Without pooling, a claim requires a cold boot (2-10+ seconds depending on image). With pooling, claims complete in 200-800ms since the Pod is already running and healthy.

Configuration

Create a BoilerhousePool referencing the workload by name:

yaml
apiVersion: boilerhouse.dev/v1alpha1
kind: BoilerhousePool
metadata:
  name: my-agent-pool
  namespace: boilerhouse
spec:
  workloadRef: my-agent
  size: 5
  maxFillConcurrency: 3
FieldDescription
workloadRefName of the BoilerhouseWorkload to pool
sizeTarget number of warm Pods
maxFillConcurrencyMax Pods that can be warming simultaneously (optional, default unbounded)

Decoupling pools from workloads lets cluster admins tune pool sizes independently from workload authors.

Pool Status

The pool controller writes observed state to .status:

bash
kubectl get boilerhousepools -n boilerhouse
NAME            WORKLOAD   SIZE   READY   PHASE
my-agent-pool   my-agent   5      5       Healthy
bash
kubectl describe boilerhousepool my-agent-pool -n boilerhouse
yaml
status:
  ready: 4
  warming: 1
  phase: Healthy

Phase values:

  • Healthy — pool is at or above target size
  • Degraded — some instances are not ready
  • Error — pool cannot reach target size (e.g., workload missing, image pull failure)

Scaling Behavior

The pool controller continuously reconciles actual count against size:

  • If ready + warming < size, new Pods are created (up to maxFillConcurrency at a time)
  • If a pool Pod fails its readiness probe, it is deleted and replaced
  • After a tenant claim acquires a Pod, replenishment starts immediately
  • Deleting the BoilerhousePool drains all warm Pods (claimed Pods are untouched)
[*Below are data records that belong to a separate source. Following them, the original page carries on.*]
Relaxed structures from a DFT study of S substituting for Si at the coincidence interface of C54 TiSi2(001) with Ti-terminated TiN(111)

They can include metastable forms and reference structures, such as a clean host or a free molecule. Learned potentials proposed many of the starting structures, and made any amorphous part.

A slab (N57SSi83Ti118, net moment 9.8 μB), relaxed in r2SCAN with the first 59 atoms held:
259
Lattice="11.873 4.1324 0 2.3153 12.3972 0 0 0 33.44" pbc="T T F"
N 5.993 2.881 12.629
N 10.833 10.036 12.637
N 9.554 12.662 12.638
N 11.152 15.067 12.637
N 1.489 0.721 12.671
N 3.136 3.07 12.661
N 10.489 5.062 12.72
N 7.623 5.269 12.656
N 4.684 5.479 12.679
N 1.853 5.725 12.714
N 12.097 7.457 12.729
N 9.222 7.666 12.7
N 6.315 7.886 12.724
N 3.45 8.088 12.681
N 7.937 10.29 12.687
N 5.061 10.464 12.736
N 2.166 10.709 12.698
N 12.441 12.46 12.67
N 6.671 12.865 12.661
Ti 6.109 4.567 13.722
Ti 10.93 11.698 13.731
Ti 4.564 2.109 13.843
Ti 7.717 6.919 13.849
Ti 9.324 9.356 13.83
Ti 5.141 12.143 13.834
Ti 1.655 2.391 13.873
Ti 8.968 4.285 13.901
Ti 3.227 4.673 13.916
Ti 4.81 7.104 13.888
Ti 1.941 7.447 13.91
Ti 12.232 9.164 13.885
Ti 3.497 9.743 13.884
Ti 8.077 11.992 13.892
Ti 2.341 12.381 13.874
Ti 12.467 14.15 13.855
Ti 9.672 14.332 13.866
Ti 10.572 6.721 13.986
Ti 6.492 9.552 13.988
Si 6.182 6.657 16.047
Si 10.833 9.557 16.049
Si 13.532 13.508 16.039
Si 8.488 13.602 16.032
Si 1.203 1.204 16.094
Si 3.486 2.709 16.054
Si 8.522 5.519 16.061
Si 8.543 10.79 16.062
Si 3.856 11.013 16.078
Si 10.798 15.091 16.07
Ti 6.071 3.892 16.218
Si 3.765 5.577 16.19
Si 1.316 6.602 16.196
Ti 10.915 12.4 16.217
Ti 1.279 3.96 16.28
Ti 10.782 3.991 16.3
Ti 3.899 8.213 16.301
Ti 8.494 8.15 16.286
Ti 6.212 12.269 16.264
Si 6.184 9.599 16.443
Si 10.831 6.714 16.457
Ti 4.488 2.155 6.504
Ti 1.608 2.373 6.51
Ti 8.991 4.333 6.506
Ti 6.106 4.551 6.503
Ti 3.222 4.767 6.507
Ti 10.603 6.722 6.513
Ti 7.722 6.941 6.51
Ti 4.84 7.161 6.512
Ti 1.958 7.377 6.51
Ti 12.215 9.114 6.511
Ti 9.335 9.328 6.511
Ti 6.455 9.549 6.514
Ti 3.575 9.77 6.515
Ti 10.95 11.723 6.502
Ti 8.069 11.939 6.505
Ti 5.189 12.158 6.512
Ti 2.312 12.38 6.511
Ti 12.569 14.12 6.505
Ti 9.687 14.336 6.499
N 2.988 1.429 7.669
N 7.487 3.607 7.662
N 4.602 3.824 7.662
N 1.723 4.041 7.671
N 11.983 5.781 7.675
N 9.105 5.998 7.674
N 6.219 6.217 7.67
N 3.337 6.436 7.67
N 10.717 8.386 7.674
N 7.835 8.604 7.674
N 4.955 8.823 7.676
N 2.077 9.044 7.672
N 12.332 10.782 7.669
N 9.449 10.995 7.666
N 6.569 11.213 7.671
N 3.691 11.435 7.677
N 11.066 13.393 7.661
N 8.183 13.608 7.662
N 12.685 15.787 7.67
Ti 1.488 0.704 8.904
Ti 5.985 2.88 8.884
Ti 3.102 3.097 8.897
Ti 10.485 5.057 8.91
Ti 7.602 5.276 8.893
Ti 4.717 5.49 8.892
Ti 1.841 5.707 8.904
Ti 12.099 7.447 8.909
Ti 9.216 7.665 8.908
Ti 6.334 7.882 8.91
Ti 3.455 8.1 8.91
Ti 10.832 10.054 8.895
Ti 7.947 10.27 8.903
Ti 5.069 10.488 8.909
Ti 2.19 10.711 8.903
Ti 12.447 12.45 8.89
Ti 9.564 12.664 8.885
Ti 6.682 12.879 8.895
Ti 11.184 15.062 8.893
N 4.486 2.15 10.164
N 1.604 2.374 10.187
N 8.989 4.336 10.173
N 6.1 4.553 10.16
N 3.214 4.766 10.177
N 10.604 6.72 10.19
N 7.723 6.94 10.186
N 4.831 7.161 10.185
N 1.955 7.378 10.178
N 12.216 9.111 10.184
N 9.33 9.321 10.183
N 6.448 9.542 10.195
N 3.571 9.765 10.191
N 10.947 11.72 10.165
N 8.058 11.936 10.171
N 5.184 12.152 10.183
N 12.565 14.125 10.172
N 9.678 14.332 10.156
N 14.18 16.515 10.19
Ti 7.493 3.609 11.425
Ti 4.593 3.826 11.432
Ti 6.208 6.224 11.443
Ti 12.336 10.777 11.444
Ti 9.438 10.984 11.431
Ti 11.062 13.396 11.428
Ti 8.186 13.605 11.437
Ti 2.983 1.427 11.451
Ti 1.724 4.044 11.482
Ti 11.985 5.788 11.489
Ti 9.107 5.997 11.475
Ti 3.337 6.426 11.472
Ti 10.722 8.378 11.472
Ti 7.82 8.6 11.484
Ti 4.952 8.828 11.498
Ti 2.057 9.044 11.457
Ti 6.563 11.204 11.478
Ti 3.681 11.435 11.461
Ti 12.684 15.79 11.473
Ti 4.931 1.94 18.235
Ti 12.071 14.344 18.24
Si 2.592 3.348 18.342
Si 7.369 3.343 18.294
Si 4.87 4.684 18.309
Ti 7.31 6.072 18.318
Si 2.542 8.796 18.34
Ti 9.692 10.209 18.308
Si 2.581 11.592 18.329
Si 12.119 11.602 18.305
Si 4.853 12.963 18.314
Si 9.621 12.954 18.286
Si 9.638 4.721 18.386
Ti 12.09 6.05 18.426
Ti 2.557 6.071 18.39
Si 4.992 7.458 18.403
Si 9.682 7.465 18.429
Si 7.316 8.814 18.42
Si 12.007 8.808 18.387
Ti 4.905 10.233 18.411
Si 7.357 11.563 18.362
Si 4.996 3.317 20.445
Si 9.712 11.629 20.437
Si 7.237 12.963 20.449
Si 12.008 12.963 20.439
Ti 9.653 14.343 20.445
Si 0.166 0.519 20.527
Ti 2.575 1.943 20.501
Si 2.534 4.676 20.502
Si 7.272 4.663 20.471
Ti 4.94 6.048 20.492
Ti 9.697 6.065 20.532
Si 7.335 7.446 20.502
Si 2.589 7.469 20.497
Si 12.103 7.472 20.51
Si 4.9 8.809 20.501
Si 9.66 8.844 20.496
Ti 2.545 10.209 20.485
Ti 7.297 10.222 20.515
Ti 12.069 10.223 20.476
Si 4.958 11.635 20.516
Si 12.071 15.722 20.462
Si 6.112 2.618 22.602
Ti 3.769 3.996 22.608
Ti 8.521 4.012 22.604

The pool controller does not scale beyond size. It maintains a fixed target, not an autoscaling range.

Capacity Limits

Pool Pods consume regular Kubernetes scheduling — they count against your ResourceQuota and any node capacity. If no node can fit a new Pod:

  • Replenishment is deferred until capacity frees up (Pods remain Pending)
  • New claims fall back to cold boot if no pool Pods are available
  • Claims can time out if neither path produces a running Pod in 30 seconds

When to Use Pooling

Pool when:

  • Your workload takes more than 1-2 seconds to boot and become healthy
  • Claim latency matters (user-facing, interactive agents)
  • You have enough node capacity to keep warm Pods running

Skip pooling when:

  • Your workload boots in under a second
  • Resource efficiency matters more than latency
  • You have very few concurrent tenants

Inspecting Pool Pods

Pool Pods are just Pods labeled boilerhouse.dev/pool=<pool-name>:

bash
kubectl get pods -n boilerhouse -l boilerhouse.dev/pool=my-agent-pool

Once a tenant claims a warm Pod, the boilerhouse.dev/pool-status label is removed and boilerhouse.dev/tenant=<id> is added.